Steamy, trashy sexy talk and women might not be the right meal. Just ask the folks at MyNetworkTV and their not-so-hot telenovelas. However, over at the Food Network total viewers are up 13%, while prime-time viewership has inched up 3%.
A non sequitur, you say? That depends on your appetite.
Lessons learned here say people hunger for telenovelas--it's one of the most popular TV genres in the world. Last year, at this time, all the broadcasting networks--NBC, CBS, ABC, and Fox-- salivated over the fact that telenovelas could be made for a fraction of the $2 million to $3 million per-hour production cost that currently goes into English-language U.S. TV shows.

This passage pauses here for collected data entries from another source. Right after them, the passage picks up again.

{"compound": "KNaPdSe₂", "space_group": "Cmc2₁", "method": "PBEsol", "average volume per atom [Å^3/atom]": 24.6}
{"compound": "Ag₄Cu₃Al", "space_group": "R3m", "method": "HSE06", "density of states within about 0.2 eV of the Fermi energy [states/eV per atom]": 0.227}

Compound, Space group, Theory, Result
Pd12InSn2, #87, WC, DOS within ~0.4 eV of E_F 0.616 states/eV per atom
MgCdScN, #160, DFT-PBEsol, DOS within ~0.4 eV of E_F 0.581 states/eV per atom; Voigt–Reuss–Hill shear modulus 28.98 GPa; isotropic Young's modulus in the Voigt–Reuss–Hill (VRH) scheme 76.72 GPa; Γ-point frequency of the computational cell's topmost phonon branch 537.7 cm⁻¹; energy relative to the ordered P2/m structure -176.6 meV per atom; Voigt-Reuss-Hill Poisson ratio ν_VRH 0.324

First-principles data

formula & case & functional & remark & ⁶⁷Zn quadrupolar coupling constant C_Q [MHz] \\
\hline
a-InGaZnO$_4$ model prepared by cooling at 270 K/ps & Zn atom (bonded to 4 O; 3.03 Å from the defect) at interstitial H (charge +1; as a hydroxyl; nearest metals In at 2.4 Å, In at 2.6 Å, Zn at 2.8 Å, Zn at 2.8 Å and Ga at 2.8 Å) & LAK on r2SCAN geometries & such values missed their lab check; a learned potential made the glass & 25.0 \\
Calculated properties

Ag2S2Se2SiZn (space group Fmm2, orthorhombic)
functional: r2SCAN-L
energy of formation: -0.47 eV/atom

MnRh (space group Pm-3m)
functional: hybrid DFT (HSE06)
energy of formation: -0.51 eV/atom

Sc2Se3 (space group R-3c, rhombohedral)
functional: hybrid DFT (HSE06)
energy of formation: -1.92 eV/atom

Ge2Bi2Te3Se3 (space group Cm)
functional: SCAN+rVV10
energy of formation: -0.19 eV/atom

C4Ge2NbSi5 (space group P3m1, trigonal)
functional: SCAN
remark: doubtful: it includes the strain energy of another functional's geometry
energy of formation: 0.19 eV/atom

Na3Ag2AuF6 (space group C2/m)
functional: PET-MAD-S 1.6 (machine-learned potential)
energy of formation: -2.02 eV/atom

YTl2InCl6 (space group R3)
functional: mBEEF
energy of formation: -1.74 eV/atom

LaCuOTe (space group P4/nmm)
functional: DFT (PBEsol)
energy of formation: -1.94 eV/atom

NiV5 (space group P2/m, monoclinic)
functional: DFT (r2SCAN)
energy of formation: -0.06 eV/atom

MgZnS2 (space group I-42d)
functional: DFT (r2SCAN)
energy of formation: -1.32 eV/atom

Cu2Si (space group P-62m, hexagonal)
functional: r2SCAN+rVV10
energy of formation: 0.02 eV/atom

BeLiP (space group P-6m2, hexagonal)
functional: DFT (PBEsol)
energy of formation: -0.48 eV/atom

Cs2F5MoO (space group I4mm, tetragonal)
functional: BEEF-vdW
energy of formation: -2.81 eV/atom

Al3Ru2 (space group P-3m1)
functional: optB88-vdW
energy of formation: -0.49 eV/atom

AlMoNi2 (space group P4/mmm, tetragonal)
functional: AM05
energy of formation: -0.34 eV/atom

Ag2Mg6Pd (space group P-3m1, trigonal)
functional: rMS-RPBEl
energy of formation: -0.28 eV/atom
Computed values

| Crystal | Space group | Method | Result |
|---|---|---|---|
| molybdenum gallium carbide (Mo₂Ga₂C) | P6₃/mmc, no. 194 | DFT-r2SCAN | mass density 7.89 g/cm3; formation energy ΔEcp relative to the most competing phases 22 meV atom⁻¹; energy of cohesion 5.06 eV per atom; DOS at the Fermi level 0.35 per eV per atom |
| titanium germanide (Ti₂Ge) | P6̄2m, no. 189 | DFT-r2SCAN | K0 141 GPa |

Simulation summary

La1 Si2 (I4$_{1}$/amd), $\mathrm{Si_{i}}$ center by RPBE + transition-state theory with r2SCAN vibrations (remark: the same calculation in r2SCAN missed its lab check on diffusion in compounds; a lower path may exist) → base-10 logarithm of the point-defect diffusivity (cm²/s) at 300 °C for migration within the basal plane -7.6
We ran GGA-PBEsol on Cs₂AgTaSe₄ in Fddd (ε_[010] = -1%, uniaxial) and found that its energy relative to the unstrained cell is 0.167 meV/atom and its uniaxial stress, positive in tension is -0.156 GPa.
When rocksalt magnesium selenide (under 3 GPa) is calculated with r²SCAN (remark: without LO-TO splitting), the top optical phonon is 208 cm⁻¹.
Simulation summary

Calculations on rhombohedral LaCrO₃ with PBEsol yield a calculated minimum direct band gap of 1.355 eV. Experiment gives LaCrO3 (orthorhombic, Pnma) an optical gap of 3.4 eV (optical measurement). With LDA, we obtain for ordered Ba₀.₅Sr₀.₅TeO₃ (#6) an a-axis length of 4.304 Å, a unit-cell parameter b of 5.844 Å, a unit cell dimension c of 6.842 Å, a crystallographic density Dx of 5.776 g/cm³, a mean nearest-neighbor separation of 2.033 Å and a conventional unit-cell parameter β of 105.8 °.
Mg₄P₆Sb₁₂S (I4̄3m); MACE-MPA-0 (machine-learned potential); volume: 32 Å³ per atom
AsNS₂F₆ (C2/m), under an applied pressure of 1.5 GPa; optB88-vdW; volume: 14 Å³ per atom
AuAl (P4/nmm); OFR2; volume: 17 Å³ per atom
RbCsAg4P2 (I-4m2); PBEsol; hole mass (harmonic mean over directions): 0.312 m_e; shear modulus (Hill average): 4.75 GPa; Young's modulus (Hill average): 13.58 GPa; elastic constant C11: 38.77 GPa; elastic constant C12: 14.84 GPa; elastic constant C13: 37.66 GPa
LiAg₂AlF₆ (Fm3̄m); MS0; energy of formation: -2.4 eV per atom
BaIr₂Sb₂ (I4/mmm); r2SCAN; volume: 25 Å³ per atom
Zr₃TaSi₄Te₄ (I4mm); rVV10; volume: 23 Å³ per atom
Pb2ZnI6 (P-31m); rev-vdW-DF2; hole mass (harmonic mean over directions): 0.646 m_e; shear modulus (Hill average): 6.03 GPa; Young's modulus (Hill average): 15.75 GPa; elastic constant C11: 30.34 GPa; elastic constant C12: 11.26 GPa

Simulation summary

When the (321) surface of La4Te3 (I-43d) is calculated with DFT-r2SCAN, the surface energy σ is 0.79 J/m^2. We ran DFT-r2SCAN on the (001) surface of GaAlP2 (P-4m2) and found that its surface energy σ is 1.21 J/m^2. When the (100) surface of NaSbI4 (P2/c) is calculated with r²SCAN+rVV10, the surface energy σ is 0.09 J/m^2. When the (111) surface of niobium iron antimonide (F-43m) (treated as non-magnetic) is calculated with DFT-r2SCAN (remark: may be polar), the surface energy σ is 2.06 J/m^2. When the (10-11) surface of Zr4CuAl (P-6m2) is calculated with DFT-r2SCAN, the surface energy σ is 1.78 J/m^2. When the (0001) surface of TiNb3S6 (P6322) is calculated with DFT-r2SCAN, the surface energy σ is 0.98 J/m^2. When the (310) surface of Ca3MgSe4 (Pm-3m) is calculated with r²SCAN+rVV10, the surface energy σ is 0.68 J/m^2. We ran r²SCAN+rVV10 on the (101) surface of La4Co (I41/amd) (treated as non-magnetic) and found that its surface energy σ is 0.79 J/m^2. When the (110) surface of AgCuHgGeTe4 (I-4) is calculated with DFT-r2SCAN, the surface energy σ is 0.35 J/m^2. We ran DFT-r2SCAN on the (121) surface of ScFe4Si2 (Pnnm) and found that its surface energy σ is 2.16 J/m^2. When the (110) surface of TaZnAl (Cmcm) is calculated with DFT-r2SCAN, the surface energy σ is 2.31 J/m^2. When the (131) surface of BaLu2O4 (Cmcm) is calculated with DFT-r2SCAN, the surface energy σ is 0.98 J/m^2.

For a mere $300,000 an episode, you could be in the telenovela business--and get big ratings. So, everybody started looking for ideas.
Does this remind anyone of anything--say, the cheap reality shows or cheap prime-time game shows of recent years?
The Food Network, on the other hand, knows about taste--whether it's Roast Salmon and Tartar in Puttanesca Coulis or Asparagus Tart with Vacherin Cheese. If you think it's unfair to compare the Food Network, a middle-level cable network, to a supposedly bigger broadcast network, MyNetworkTV, the real score might surprise you.
MyNetworkTV, since its launch, is around 650,000 viewers in prime time. The Food Network averaged more--776,000 viewers in prime time. That's right--the Food Network. It isn't even ranked in the top 20 of all cable networks for overall viewership in prime time (though most recently, the network was ranked 19th in total viewers for all day programming.)
What does this say? That unless U.S. viewers warm quickly to the cheap and sultry, MyNetworkTV should think about alternatives-- which is exactly what they might be cooking up.
Forget about fiery catfights. Think about a fiery food fight.